Caesars Entertainment best known for its many luxurious casinos and linked in most minds to casino gambling on the Las Vegas Strip is in deep financial trouble. The company has been engaged in talks with its creditors for over four months to try to reach an agreement that would allow it to move forward with plans to declare bankruptcy by mid – January 2015. In order to be able to proceed Caesars needed two thirds of its first- lien bondholders to give their support to its plan to restructure. It now has the support of 67 per cent of these bondholders and can move forward with its Restructuring Support Agreement.

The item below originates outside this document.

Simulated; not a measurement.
{"formula": "Hg2ZnSe3", "space_group": "Cc", "property": "electric field gradients and quadrupole couplings", "method": {"name": "r²SCAN+rVV10", "program": "dft", "known_error": "In our tests on 74 crystals, 83 quadrupole couplings of various elements lay typically 10% from the measured ones, and within 25% four times in five, though small ones can be far off."}, "notes": ["The gradients are for atoms at rest. Vzz is the tensor's principal value of largest size. A coupling is the size of eQVzz/h, for the isotope's tabulated quadrupole moment Q (Stone, IAEA, INDC(NDS)-0833, 2021). A site's number counts its element's sites in the structure's order. The gradients are calculated with harder PAW data than usual, which can change the gradients at elements other than Hg by about a tenth.", "Spin–orbit coupling is left out, which can move the gradients at and beside Hg. In our tests it moved some heavy elements' by next to nothing, and Bi's in Bi₂Se₃ by over half."], "caution": "Some of these results are doubtful; see the notes after them.", "structure": {"cell": {"a": 7.29, "b": 12.711, "c": 7.276, "beta": 109.05}, "sites": [["Hg", "4a", 0, 0.0847, 0], ["Hg", "4a", 0.0058, 0.2569, 0.5009], ["Zn", "4a", 0.0007, 0.4203, -0.0008], ["Se", "4a", 0.1147, 0.4287, 0.3566], ["Se", "4a", 0.1213, 0.2623, 0.8863], ["Se", "4a", 0.1468, 0.0852, 0.3861]], "relaxed_in": "r²SCAN+rVV10", "starting_structure": "a calculated one from the Alexandria database"}, "values": {"sites": {"Zn": {"Vzz_1e21_V_per_m2": -0.52, "asymmetry": 0.15, "isotope": "67Zn", "quadrupole_coupling_size_MHz": 1.54, "highest_NQR_line_MHz": 0.46}, "Se1": {"Vzz_1e21_V_per_m2": -4.68, "asymmetry": 0.42}, "Se2": {"Vzz_1e21_V_per_m2": -2.66, "asymmetry": 0.83}, "Se3": {"Vzz_1e21_V_per_m2": -3.31, "asymmetry": 0.82}}}, "ground_state": {"method": "r²SCAN+rVV10", "program": "dft", "energy_above_hull_meV_per_atom": 23, "magnetic_order": "none"}, "notes_on_the_results": {"notes": ["At Zn, Se1, Se2 and Se3, a coarser mesh of k-points may change the gradient by up to a quarter, or by 0.04 × 10²¹ V/m² where it is small.", "Where the asymmetry is near 1, Vzz's sign and axis say little.", "The remaining notes are on the crystal's structure and ground state.", "The ground state's bands, in r²SCAN+rVV10, touch or overlap only slightly, and that functional can close a real gap."]}, "run_times": {"this_property": ["r²SCAN+rVV10 single point with electric field gradients, 2 runs (12 atoms, 800 eV cutoff): 64 s (288 k-points) and 95 s (600 k-points) on 16 vCPUs (AMD EPYC)."]}}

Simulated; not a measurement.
{"formula": "La1.5Bi0.5Sn2O7", "space_group": "Fd-3m", "property": "random alloy", "of": {"alloy": "(La1-xBix)2Sn2O7", "x": 0.25}, "method": {"name": "r²SCAN on a special quasirandom cell of 110 atoms, at 0 K and without the entropy of mixing; the gap is HSE06's without spin–orbit coupling, self-consistent on one k-point, plus what a dense mesh adds in the end members, and with degenerate band edges averaged", "program": "The DFT code, and icet 4.0 for the arrangement", "known_error": "In our tests on 56 compounds of Tl, Pb or Bi, HSE06 without spin–orbit coupling missed the measured gap by 0.5 eV on average, and was usually too wide."}, "notes": ["In our tests two codes' mixing energies differed by up to 1.3 meV per atom, which here would be 0.04 eV in the interaction parameter.", "The distances are means over each shared site's 8 nearest atoms."], "caution": "Some of these results are doubtful; see the notes after them.", "structure": {"origin_choice": 2, "cell": {"a": 10.719}, "sites": [[{"La": 0.75, "Bi": 0.25}, "16c", 0, 0, 0], ["Sn", "16d", 0.5, 0.5, 0.5], ["O", "8a", 0.125, 0.125, 0.125], ["O", "48f", 0.4209, 0.125, 0.125]], "relaxed_in": "r²SCAN", "starting_structure": "one between the relaxed La2Sn2O7 and Bi2Sn2O7, both begun in the structure of La2Sn2O7, which is a calculated one from the Materials Project"}, "values": {"band_gap_eV": 4.3, "band_gap_with_spin_orbit_eV": null, "gap_type": null, "bowing_at_this_x_eV": null, "end_members_gaps_in_this_structure_eV": {"La2Sn2O7": 4.4, "Bi2Sn2O7": 3.83}, "mixing_energy_meV_per_atom": -5.9, "interaction_parameter_eV_per_shared_site": -0.172, "formation_energy_eV_per_atom": -2.519, "density_g_per_cm3": 7.14, "volume_Å3_per_atom": 14.0, "volume_above_vegards_law_percent": 0.5, "mean_nearest_neighbour_distances_Å": {"La–O": 2.56, "Bi–O": 2.58}}, "ground_state": {"method": "r²SCAN", "program": "dft", "energy_above_hull_meV_per_atom": 0}, "notes_on_the_results": {"notes": ["The valence top has only 26% of its weight at X, unlike an end member's, so the gap counts as neither direct nor indirect. It may be narrower in a larger cell.", "The gap with spin–orbit coupling has no value, since the valence top's levels lie 0.05 eV apart in this cell, and the coupling moves them differently. Taken as it stands, the coupling's change of −0.07 eV would give 4.23 eV.", "The bowing has no value, since a band edge is unlike the end members'. Taken as they stand, the gaps would give 1.11 eV.", "That figure is of the gap from X to Γ, which is 4.73 eV in La2Sn2O7 and 3.83 in Bi2Sn2O7.", "By a learned potential, Bi2Sn2O7 would distort in this structure and gain 19 meV per atom. Its energy and volume leave that out, while the alloy's cell was free to distort, so the mixing energy may be too low, and the departure from Vegard's law may be the distortion's.", "Among measured and predicted phases the hull is of La2Sn2O7 (Fd-3m) and Bi2Sn2O7 (Cc), and lies 6 meV per atom below the end members in this structure, from which the mixing energy is taken.", "The structure is the supercell's average, in La2Sn2O7's symmetry, and the atoms lie up to 0.38 Å from its sites. A learned potential took the relaxation's first steps, and DFT finished it.", "The formation energy is relative to rhombohedral Bi, double hcp La, grey Sn and O₂ molecules.", "Another structure of this formula, one built by analogy with a form of Y₃BiSn₄O₁₄, in space group R-3m, lies 2 meV per atom above the crystal, which counts as a tie, and has nearly the same volume."]}, "run_times": {"this_property": ["r²SCAN single point, 3 runs (22 atoms): from 4 s (3×3×3 k-mesh) to 11 s (5×5×5 k-mesh) on 4 vCPUs, summing to 21 s.", "r²SCAN relaxation (22 atoms, 3×3×3 k-mesh, 5 steps): 12 s on 4 vCPUs (Intel Xeon Platinum 8488C).", "r²SCAN single point with band energies, 2 runs (22 atoms, 3×3×3 k-mesh): 5 s (bands at 2 k-points) and 10 s (bands at 20 k-points) on 4 vCPUs (AMD EPYC).", "r²SCAN+SOC single point with band energies (22 atoms, 3×3×3 k-mesh, bands at 5 k-points): 9 s on 16 vCPUs (AMD EPYC).", "The learned potential PET-MAD, first guess at the structure, which DFT may not use (22 atoms): 15 s on 4 vCPUs (AMD EPYC).", "r²SCAN single point, 5 runs (22 atoms): from 12 s (3×3×3 k-mesh, spin-polarised) to 18 s (40 k-points) on 4 vCPUs (AMD EPYC), summing to 73 s.", "r²SCAN relaxation, 3 runs (22 atoms, 3×3×3 k-mesh): from 9 s (2 steps) to 13 s (6 steps) on 4 vCPUs (AMD EPYC), summing to 34 s.", "r²SCAN relaxation (110 atoms, 2×2×2 k-mesh, 5 steps): 82 s on 16 vCPUs (AMD EPYC).", "r²SCAN single point with band energies, 5 runs (22 atoms): from 8 s (5 k-points, bands at 3 k-points) to 16 s (3×3×3 k-mesh, bands at 21 k-points) on 4 vCPUs (AMD EPYC), summing to 51 s.", "r²SCAN single point with band energies (110 atoms, 1 k-point, bands at 8 k-points): 36 s on 16 vCPUs (AMD EPYC).", "The learned potential PET-MAD, relaxations of the shaken end members, with the choice of their supercell (110 atoms): 2.4 min on 4 vCPUs (AMD EPYC).", "HSE06 single point with band energies, 4 runs (22 atoms, bands at 3 k-points): from 16 s (16 k-points) to 33 s (5 k-points) on 16 vCPUs (AMD EPYC), summing to 97 s.", "icet and the learned potential PET-MAD, search for a special quasirandom structure, and its relaxation to start DFT from (110 atoms): 85 s on 4 vCPUs (AMD EPYC).", "r²SCAN+SOC single point with band energies, 2 runs (22 atoms, 5 k-points, bands at 3 k-points): 22 s each on 4 vCPUs (AMD EPYC).", "r²SCAN+SOC single point with band energies (110 atoms, 1 k-point, bands at 2 k-points): 92 s on 16 vCPUs (AMD EPYC).", "HSE06 single point with unfolded bands (110 atoms, 1 k-point, bands at 3 k-points): 29 min on 16 vCPUs (AMD EPYC).", "Together these used 9.7 vCPU-hours.", "Of these, the runs added for a random alloy's supercell (methods run: r²SCAN, a learned potential, HSE06, r²SCAN+SOC) used 9.6 vCPU-hours.", "A calculation may also rest on runs that weren't added for it.", "Its runs, timed or not, include those on its pure end members."]}}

Caesars Entertainment Corporation in major debt
Caesars Entertainment Corporation is the parent company of the casino operations company Caesars Entertainment Operating Company which is heavily in debt. Caesars Entertainment’s total debt is 25.5 billion dollars and Caesars Entertainment Operating Company owes just over 18 billion dollars of this. Caesars Entertainment was founded in 1937 in Reno Nevada and was formerly known as Harrah’s entertainment. The name was changed to Caesars Entertainment Corporation in 2010. The company has grown to become one of the leading casino entertainment companies in the world with 50 casinos operating in the United States and in five other countries. Its casinos include the famous Caesars Palace and Bally’s Las Vegas. The company operates several well-known casino brands such as Bally’s, Harrah’s, Horseshoe and of course Caesars.
Two new companies
Under the recently agreed Restructuring Support Agreement, Caesars Entertainment Operating Company would enter Chapter 11 bankruptcy and then next month it would have to be reorganized into two new companies. These new companies would most likely consist of one to run the casinos and casino resorts and the second company would own the actual casino structures. However the relevant gaming boards would have to approve the setting up of the new companies so it may be April of next year before Caesars Entertainment Operating Company is restructured.
On-going court cases against Caesars
While Caesars may have the necessary support from its first lien bond holders to restructure it is facing court action from other creditors. These second lien creditors will not be ensured an almost complete return of their investment which is on offer to Caesars’ first lien bondholders. There are on-going cases against Caesars by several creditors who have made claims that the company is in default. They have two grievances; they claim that Caesars moved some of its assets putting them beyond their reach and also that as junior creditors they don’t have the same deal as first lien creditors. The only good news for Caesars Entertainment at the moment is the fact that its subsidiary will enter bankruptcy protection so that it can restructure.